Task description: Set down all of the lines below exactly as they are given.

Data below:
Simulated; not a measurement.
{"formula": "Cu8Au2Ge", "space_group": "C2/m", "property": "Bader charges", "method": {"name": "r²SCAN, with Bader's analysis of the density", "program": "our DFT code", "known_error": "In our tests on over 100 crystals, our DFT code's and VASP's mean charges of an element differed by 0.01 e in the median, and by about 0.3 e at most, in perchlorates, where our DFT code's match a calculation with all the electrons."}, "notes": ["A Bader charge is not an oxidation state: in a salt it's usually smaller, and in an alloy it also counts how the atoms share the space.", "Our own script averages the atoms' charges, and gives any maximum of the density on a bond between two like atoms of a non-metal or metalloid to those atoms.", "Electrons between the atoms, as in an electride, count as an atom's unless the density has a maximum there.", "The values leave out spin–orbit coupling."], "structure": {"cell": {"a": 12.915, "b": 5.24, "c": 4.531, "beta": 102.02}, "sites": [["Cu", "4g", 0, 0.2402, 0], ["Cu", "4i", 0.1664, 0, 0.2738], ["Cu", "8j", 0.1625, 0.2467, 0.7782], ["Au", "4i", 0.3381, 0, 0.7194], ["Ge", "2c", 0, 0, 0.5]], "relaxed_in": "r²SCAN", "starting_structure": "a calculated one from the Alexandria database"}, "values": {"mean_charges_e": {"Cu": 0.15, "Au": -0.58, "Ge": -0.03}, "mean_basin_volumes_Å3": {"Cu": 11.8, "Au": 19.3, "Ge": 16.7}}, "ground_state": {"method": "r²SCAN", "program": "our DFT code", "energy_above_hull_meV_per_atom": 75, "magnetic_order": "none"}, "run_times": {"this_property": ["Our DFT code, r²SCAN single point with Bader charges (11 atoms, 600 k-points): 25 s on 16 vCPUs (Intel Xeon)."]}}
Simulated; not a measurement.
{"formula": "Ni2Rh5Pt2", "space_group": "C2/m", "property": "plasma frequency and Fermi velocity", "method": {"name": "r²SCAN", "program": "The DFT code and BoltzTraP2 26.3.1", "known_error": "In our tests on 28 metals, its plasma frequencies missed the measured ones by 13% in the median and were mostly too high, most of all in the magnets Fe and FeSn, at 1.7 and 2.6 times the measured."}, "notes": ["BoltzTraP2 interpolated the bands from 11284 irreducible k-points. The sums over the Fermi surface are at 300 K, without spin–orbit coupling. The plasma frequency is Drude's, unscreened. All electrons are taken to have one mean free path λ, which isn't calculated. Correlations that make electrons heavier are left out.", "These are the figures of the magnetic order that is given, and can change much with that order.", "The remaining notes are on the crystal's structure and ground state.", "The magnetic orders were compared without spin–orbit coupling, which is strong on Rh, and can change which is lowest.", "r²SCAN can give a metal moments that are too large, or that the real one lacks, and can choose the wrong order."], "structure": {"cell": {"a": 11.407, "b": 3.77, "c": 6.005, "beta": 108.69}, "sites": [["Ni", "4i", 0.4439, 0, 0.67], ["Rh", "2a", 0, 0, 0], ["Rh", "4i", 0.2201, 0, 0.3324], ["Rh", "4i", 0.3354, 0, 0.9975], ["Pt", "4i", 0.1092, 0, 0.6637]], "relaxed_in": "r²SCAN", "starting_structure": "a calculated one from the Alexandria database"}, "values": {"plasma_frequency_eV": 4.83, "rms_fermi_velocity_1e5_m_per_s": 3.38, "resistivity_times_mean_free_path_1e-16_ohm_m2": 8.24, "lowest_plasma_frequency_eV": 4.43, "highest_plasma_frequency_eV": 5.06, "resistivity_times_mean_free_path_along_best_axis_1e-16_ohm_m2": 7.67, "resistivity_times_mean_free_path_along_worst_axis_1e-16_ohm_m2": 9.6, "spin_polarisation_of_current_percent": -24}, "ground_state": {"method": "r²SCAN", "program": "dft", "energy_above_hull_meV_per_atom": 41, "magnetic_order": "ferromagnetic"}, "notes_on_the_results": {"notes": ["The plasma frequency is 5.06 eV at 21° from [10−1], 4.97 along b and 4.43 at 15° from [101], with a root mean square of 4.83.", "The resistivity times λ is 7.67 × 10⁻¹⁶ Ω m² at 20° from [10−1], 7.72 along b and 9.60 at 16° from [101], with a harmonic mean of 8.24.", "The mean plasma frequency is 2.97 eV for the majority spin and 3.81 eV for the minority spin, which add in squares. In these sums the two spins have 0.49 and 0.57 states per eV and atom, with root-mean-square velocities of 3.06 and 3.63 × 10⁵ m/s. With one relaxation time, the current's spin polarisation is 24%, in favour of the minority spin."]}, "run_times": {"this_property": ["r²SCAN single point with band energies, 45 runs (9 atoms, 864 k-points, spin-polarised): from 20 s to 87 s (both of those: bands at 434 k-points) on 16 vCPUs, summing to 30 min.", "BoltzTraP2, band interpolation and Boltzmann transport, 3 runs (9 atoms): from 9 s (21 bands, 180 irreducible k-points) to 17 s (22 bands, 468 irreducible k-points) on 4 vCPUs (Intel Xeon), summing to 41 s.", "BoltzTraP2, band interpolation and Boltzmann transport, 2 runs (9 atoms, 22 bands): 43 s (3,630 irreducible k-points) and 6.4 min (11,284 irreducible k-points) on 32 vCPUs.", "Together these used 12 vCPU-hours."]}}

Answer to this problem:
Simulated; not a measurement.
{"formula": "Cu8Au2Ge", "space_group": "C2/m", "property": "Bader charges", "method": {"name": "r²SCAN, with Bader's analysis of the density", "program": "our DFT code", "known_error": "In our tests on over 100 crystals, our DFT code's and VASP's mean charges of an element differed by 0.01 e in the median, and by about 0.3 e at most, in perchlorates, where our DFT code's match a calculation with all the electrons."}, "notes": ["A Bader charge is not an oxidation state: in a salt it's usually smaller, and in an alloy it also counts how the atoms share the space.", "Our own script averages the atoms' charges, and gives any maximum of the density on a bond between two like atoms of a non-metal or metalloid to those atoms.", "Electrons between the atoms, as in an electride, count as an atom's unless the density has a maximum there.", "The values leave out spin–orbit coupling."], "structure": {"cell": {"a": 12.915, "b": 5.24, "c": 4.531, "beta": 102.02}, "sites": [["Cu", "4g", 0, 0.2402, 0], ["Cu", "4i", 0.1664, 0, 0.2738], ["Cu", "8j", 0.1625, 0.2467, 0.7782], ["Au", "4i", 0.3381, 0, 0.7194], ["Ge", "2c", 0, 0, 0.5]], "relaxed_in": "r²SCAN", "starting_structure": "a calculated one from the Alexandria database"}, "values": {"mean_charges_e": {"Cu": 0.15, "Au": -0.58, "Ge": -0.03}, "mean_basin_volumes_Å3": {"Cu": 11.8, "Au": 19.3, "Ge": 16.7}}, "ground_state": {"method": "r²SCAN", "program": "our DFT code", "energy_above_hull_meV_per_atom": 75, "magnetic_order": "none"}, "run_times": {"this_property": ["Our DFT code, r²SCAN single point with Bader charges (11 atoms, 600 k-points): 25 s on 16 vCPUs (Intel Xeon)."]}}
Simulated; not a measurement.
{"formula": "Ni2Rh5Pt2", "space_group": "C2/m", "property": "plasma frequency and Fermi velocity", "method": {"name": "r²SCAN", "program": "The DFT code and BoltzTraP2 26.3.1", "known_error": "In our tests on 28 metals, its plasma frequencies missed the measured ones by 13% in the median and were mostly too high, most of all in the magnets Fe and FeSn, at 1.7 and 2.6 times the measured."}, "notes": ["BoltzTraP2 interpolated the bands from 11284 irreducible k-points. The sums over the Fermi surface are at 300 K, without spin–orbit coupling. The plasma frequency is Drude's, unscreened. All electrons are taken to have one mean free path λ, which isn't calculated. Correlations that make electrons heavier are left out.", "These are the figures of the magnetic order that is given, and can change much with that order.", "The remaining notes are on the crystal's structure and ground state.", "The magnetic orders were compared without spin–orbit coupling, which is strong on Rh, and can change which is lowest.", "r²SCAN can give a metal moments that are too large, or that the real one lacks, and can choose the wrong order."], "structure": {"cell": {"a": 11.407, "b": 3.77, "c": 6.005, "beta": 108.69}, "sites": [["Ni", "4i", 0.4439, 0, 0.67], ["Rh", "2a", 0, 0, 0], ["Rh", "4i", 0.2201, 0, 0.3324], ["Rh", "4i", 0.3354, 0, 0.9975], ["Pt", "4i", 0.1092, 0, 0.6637]], "relaxed_in": "r²SCAN", "starting_structure": "a calculated one from the Alexandria database"}, "values": {"plasma_frequency_eV": 4.83, "rms_fermi_velocity_1e5_m_per_s": 3.38, "resistivity_times_mean_free_path_1e-16_ohm_m2": 8.24, "lowest_plasma_frequency_eV": 4.43, "highest_plasma_frequency_eV": 5.06, "resistivity_times_mean_free_path_along_best_axis_1e-16_ohm_m2": 7.67, "resistivity_times_mean_free_path_along_worst_axis_1e-16_ohm_m2": 9.6, "spin_polarisation_of_current_percent": -24}, "ground_state": {"method": "r²SCAN", "program": "dft", "energy_above_hull_meV_per_atom": 41, "magnetic_order": "ferromagnetic"}, "notes_on_the_results": {"notes": ["The plasma frequency is 5.06 eV at 21° from [10−1], 4.97 along b and 4.43 at 15° from [101], with a root mean square of 4.83.", "The resistivity times λ is 7.67 × 10⁻¹⁶ Ω m² at 20° from [10−1], 7.72 along b and 9.60 at 16° from [101], with a harmonic mean of 8.24.", "The mean plasma frequency is 2.97 eV for the majority spin and 3.81 eV for the minority spin, which add in squares. In these sums the two spins have 0.49 and 0.57 states per eV and atom, with root-mean-square velocities of 3.06 and 3.63 × 10⁵ m/s. With one relaxation time, the current's spin polarisation is 24%, in favour of the minority spin."]}, "run_times": {"this_property": ["r²SCAN single point with band energies, 45 runs (9 atoms, 864 k-points, spin-polarised): from 20 s to 87 s (both of those: bands at 434 k-points) on 16 vCPUs, summing to 30 min.", "BoltzTraP2, band interpolation and Boltzmann transport, 3 runs (9 atoms): from 9 s (21 bands, 180 irreducible k-points) to 17 s (22 bands, 468 irreducible k-points) on 4 vCPUs (Intel Xeon), summing to 41 s.", "BoltzTraP2, band interpolation and Boltzmann transport, 2 runs (9 atoms, 22 bands): 43 s (3,630 irreducible k-points) and 6.4 min (11,284 irreducible k-points) on 32 vCPUs.", "Together these used 12 vCPU-hours."]}}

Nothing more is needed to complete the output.